Low-energy impurity diffusion in a host material is often regarded as an adiabatic process, characterized by its adiabatic potential energy barrier. Here we show that the diffusion process in semiconductors can involve nonadiabatic electron excitations, rending it to be a more complicated process. Impurity diffusion in a device at working temperature can pump one electron up from localized impurity state into the host conduction band and causes the impurity to be a dynamic donor since it temporarily loses its electron to the host. This nonadiabatic process, against a common belief, fundamentally change the diffusion behavior, including its barrier height and diffusion path. Although we mainly demonstrate this process with Au metal impurity in bulk Si through time-dependent density functional theory simulations, we believe this could be a rather common phenomenon as it is shown that the similar phenomena also exist in Zn, Cd impurities diffusion in bulk Si, and Ti diffusion in $\mathrm{Ti}{\mathrm{O}}_2$. We believe this study can open up a new direction of inquiry for such diffusion behavior in semiconductor.

Figure 1

(a) The diffusion path of interstitial Au atom along the ⟨111⟩ direction. The big blue balls represent Si atoms, and the small orange balls track the trajectory of the interstitial Au atom. The high symmetry sites such as the tetrahedral site (T-site) and the hexagonal site (H-site) are marked. (b) and (c) The diffusion trajectory of Au impurity in the BOMD and TDDFT simulations when the initial kinetic $E_k\left(t_0\right)=0.45\mathrm{eV}$. (d) and (e) The corresponding Au impurity movement distance and kinetic energy as a function of time. (f) and (g) Evolution of adiabatic state energy levels as functions of time in BOMD and rt-TDDFT simulations. Green (blue) lines represent the impurity level-1 (level-2) inside the Si band gap. Red solid circles indicate the occupations of the impurity electron with its size represents the amplitude of the occupation. (h) The PES along the diffusion path of Au and $\mathrm{A}{\mathrm{u}}^{+}$ based on NEB method. Here we set the minimum energy of the PES to zero.

Figure 2

(a) Au atom movement distance away from the initial position at the T-site as a function of time for different initial kinetic energy $E_k=0.31$, 0.35, 0.45, 0.55, and 0.65eV under temperature $T=550\mathrm{K}$ based on the rt-TDDFT simulations. Inset shows the kinetic energy of Au atom from the H-site to the T-site based on BOMD simulation. (b) Au atom movement trajectory along $\langle \overline{1}01\rangle$ ($x$ axis) and ⟨010⟩ ($y$ axis) direction.

Figure 3

(a) Evolution of eigenvalues at the supercell Γ-point as the interstitial Au impurity moves away from its initial T-site based on the DFT calculation.
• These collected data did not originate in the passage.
Calculated properties

RPBE//rev-vdW-DF2 run on reaction Ti(N(CH3)2)2Cl2* + H* → Ti(N(CH3)2)Cl2* + HN(CH3)2* on Si-terminated C54-TiSi2(111) (remark: this method puts whole depositions too far uphill) finished: ΔE_rxn (species adsorbed separately) = -0.29 eV
r2SCAN+rVV10//rev-vdW-DF2 run on the reaction SiF3I* → SiF2I* + F* on Si-terminated hexagonal MoSi2(10-11) (remark: not checked against measurements) finished: ΔE_rxn (species adsorbed separately) = -0.64 eV
RPBE//rev-vdW-DF2 run on the reaction SiBr2Cl2* → SiBr2Cl* + Cl* on Si-terminated TiSi(210) (axes b < c < a) (remark: not checked against measurements) finished: ΔE_rxn (species adsorbed separately) = -1.40 eV
r2SCAN+rVV10//rev-vdW-DF2 run on the reaction CHOH* → HCO* + H* on Ru(10-15) (remark: not checked against measurements) finished: ΔE_rxn (species adsorbed separately) = -1.01 eV
rev-vdW-DF2 run on the reaction Al(CH3)2* + WOF4* → Al(CH3)2F* + WOF3* on W(110) (remark: this method puts whole depositions too far uphill; a bond is so stretched that an adsorbate may be little more than its pieces) finished: ΔE_rxn (species adsorbed separately) = -1.36 eV
optB88-vdW//rev-vdW-DF2 run on the reaction AlH2F* → AlHF* + H* on Mo(110) (remark: this method puts whole depositions too far uphill) finished: ΔE_rxn (species adsorbed separately) = -0.09 eV
ωB97M-V//r2SCAN+rVV10 with a CCSD(T) cluster correction run on otherwise H-covered Si(001)-2×1 under −1.5% in-plane strain, reaction Cl* + H* → HCl(g) (recombinative desorption) at the two atoms of one dimer (Si-Cl and Si-H), lateral cell area of 2.29 nm² (remark: not checked against measurements) finished: overall reaction energy, products separated = 3.06 eV, energy of reaction to the adsorbed products (desorption not included) = 2.82 eV, desorption energy E_des (gaseous product) = 0.24 eV
r2SCAN+rVV10//rev-vdW-DF2 run on the reaction CH2C(O)CHC(CH)O* → CH2C(O)CHCO* + CH* on Rh(111) (remark: not checked against measurements; the slab's lower magnetic state isn't used) finished: ΔE_rxn (species adsorbed separately) = -0.86 eV
HSE06-D3(BJ)//r2SCAN+rVV10 run on non-crystalline Si3N4 with 4.3 surface NH2 and 4.3 surface NH per square nanometer, reaction N-H* + HfCl4 → N-HfCl3* + HCl at a full inhibitor layer of acetylacetone (enol) (bound by Hacac + NH2* → C5H7O2* + NH3; 3.4 per nm²), less one molecule per cell,, slab cell with a surface area of 1.16 nm² (remark: not checked against measurements; its edge-sharing tetrahedra may be unusually reactive; one patch of a glass that a learned potential made; the separated products may be too high; the slab has a lower form) finished: reaction energy to the fully separated products, referenced to the separated reactants = 0.44 eV
r2SCAN+rVV10 run on alpha-cristobalite SiO2 (101) surface, single silanol coverage 4.9 /nm², reaction O-Hf(NEtMe)3* + AcOH → O-Hf(NEtMe)2(OAc)* + HNEtMe (co-reactant's ligand exchange; following O-H* + Hf(NEtMe)4 → O-Hf(NEtMe)3* + HNEtMe; the grafted Hf is bonded to one O and one OH of the surface), lateral cell area of 1.63 nm² (remark: not checked against measurements; other bonds change too) finished: reaction energy with both reactants and products at infinite separation = -1.97 eV, energy of reaction from isolated reactants to adsorbed products, before any product desorbs = -1.71 eV
r2SCAN+rVV10//rev-vdW-DF2 run on elementary step CH3N(CH)CH2* → CH3N(CH)CH* + H* at the Al/Rh-terminated (110) surface of RhAl (remark: not checked against measurements) finished: ΔE_rxn (species adsorbed separately) = 0.26 eV
rev-vdW-DF2 run on the reaction C2H5* + O* → C2H4* + OH* on Ir(111) (remark: not checked against measurements) finished: ΔE_rxn (species adsorbed separately) = -0.06 eV
r2SCAN+rVV10 run on H-covered Si(001)-2×1, with its top two layers of Ge, reaction H* + H* → H2(g) (recombinative desorption; both atoms leave one Ge atom) with both atoms from the first of two neighbouring top atoms that aren't dimerised (GeH-H and GeH-H), lateral cell area of 2.36 nm² (remark: not checked against measurements) finished: overall reaction energy, products separated = 0.85 eV, energy of reaction to the adsorbed products (desorption not included) = 1.07 eV
ωB97M-V//r2SCAN+rVV10 run on amorphous HfO2 with 6.7 OH per nm², reaction OH* + BuCCH → C6H9* + H2O (BuCCH = 1-hexyne), 1.19 nm² cell (remark: not checked against measurements; one patch of a glass that a learned potential made) finished: ΔE_rxn (separated reactants → adsorbed products) = -0.43 eV, reaction energy to the fully separated products, referenced to the separated reactants = 0.50 eV, desorption energy E_des of the gas-phase product = 0.93 eV
HSE06-D3(BJ)//r2SCAN+rVV10 with a ωB97M-V cluster correction run on H-terminated Ge(100)-(2×1) (one H per dimer atom), etch step (*Ge)GeF3 + HF(g) → *GeH + GeF4(g) (HF breaking the last Ge-Ge back bond; once the site has reacted with 2 HF), 1.28 nm² slab model (remark: not checked against measurements; may include the relief of strain in an etched pit) finished: E_rxn (non-interacting products minus non-interacting reactants) = 0.44 eV, ΔE_rxn from isolated reactants to adsorbed products (before desorption) = 0.59 eV, desorption energy E_des of the volatile product = -0.14 eV
rev-vdW-DF2 run on CCHCHCHC* → CHCHC* + CHC* on Si-terminated Mo3Si(110) (remark: not checked against measurements) finished: ΔE_rxn (species adsorbed separately) = -0.06 eV
optB88-vdW//r2SCAN+rVV10 run on O-terminated TiN(111) with 1 ML O on the sites of the next N layer and H on 1/3 of the O atoms, reaction OH* + H2 → H* + H2O, slab cell with a surface area of 0.93 nm² (remark: not checked against measurements) finished: ΔE_rxn (separated reactants → adsorbed products) = 1.00 eV, reaction energy to the fully separated products, referenced to the separated reactants = 1.62 eV, desorption energy E_des of the gas-phase product = 0.62 eV
optB88-vdW//rev-vdW-DF2 run on MoCl5* decomposition to MoCl4* + Cl* over Mo/N-terminated β-Mo2N(001) (remark: this method puts whole depositions too far uphill) finished: ΔE_rxn (species adsorbed separately) = -1.06 eV
r2SCAN+rVV10 run on OH-terminated hexagonal La2O3(0001) at a coverage of 10.0 OH nm⁻², reaction BuSH → SBu* + H* (by S-H scission; BuSH = butanethiol), slab cell with a surface area of 1.20 nm² (remark: not checked against measurements; the slab has a lower form; the surface has many forms, and lower ones may exist) finished: ΔE_rxn (separated reactants → adsorbed products) = -1.28 eV
RPBE//rev-vdW-DF2 run on surface decomposition of CH2CNH* to CH2CN* + H* on the Al termination of RuAl(100) (remark: not checked against measurements) finished: ΔE_rxn (species adsorbed separately) = 0.26 eV
r2SCAN+rVV10//rev-vdW-DF2 run on the reaction CCCHCO* → CHCC* + CO* on Co(0001) (remark: not checked against measurements; its magnetic state may differ from rev-vdW-DF2's) finished: ΔE_rxn (species adsorbed separately) = -0.25 eV
rev-vdW-DF2 run on elementary step AlH(CH3)2* → Al(CH3)2* + H* at the Al/Ir-terminated (110) surface of IrAl (remark: this method puts whole depositions too far uphill; a bond is so stretched that an adsorbate may be little more than its pieces) finished: ΔE_rxn (species adsorbed separately) = -0.04 eV
rev-vdW-DF2 run on surface reaction cyclo[CH(SiI)CHCHCHCH](ads) → Cp(ads) + SiI(ads) on δ-Ni2Si(100) with Ni termination (b < a < c setting) (remark: not checked against measurements; a bond is so stretched that an adsorbate may be little more than its pieces) finished: ΔE_rxn (species adsorbed separately) = -0.04 eV
rev-vdW-DF2 run on the reaction SiF3I* → SiF2I* + F* on Si-terminated NiSi2(111) (remark: not checked against measurements) finished: ΔE_rxn (species adsorbed separately) = -0.71 eV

The diffusion path of Au atom, from the T-site through the H-site to the T-site along the ⟨111⟩ direction, and M and N are two points between the T- and H-sites along the path. Green (blue) lines represent the impurity level 1 (level-2) in the Si band gap. The insets are the wave functions of two impurity states for Au at the T- and H-sites, respectively. (b) The schematic diagram for two anticrossing levels around the H-site with a gap of Δ. (c) and (d) Comparison of the excited electrons between the rt-TDDTF simulations (blue bars) and classic LZT (red bars) for fixed initial kinetic energy to 0.45 eV but different temperature and fixed temperature to 550 K but different initial kinetic energies, respectively.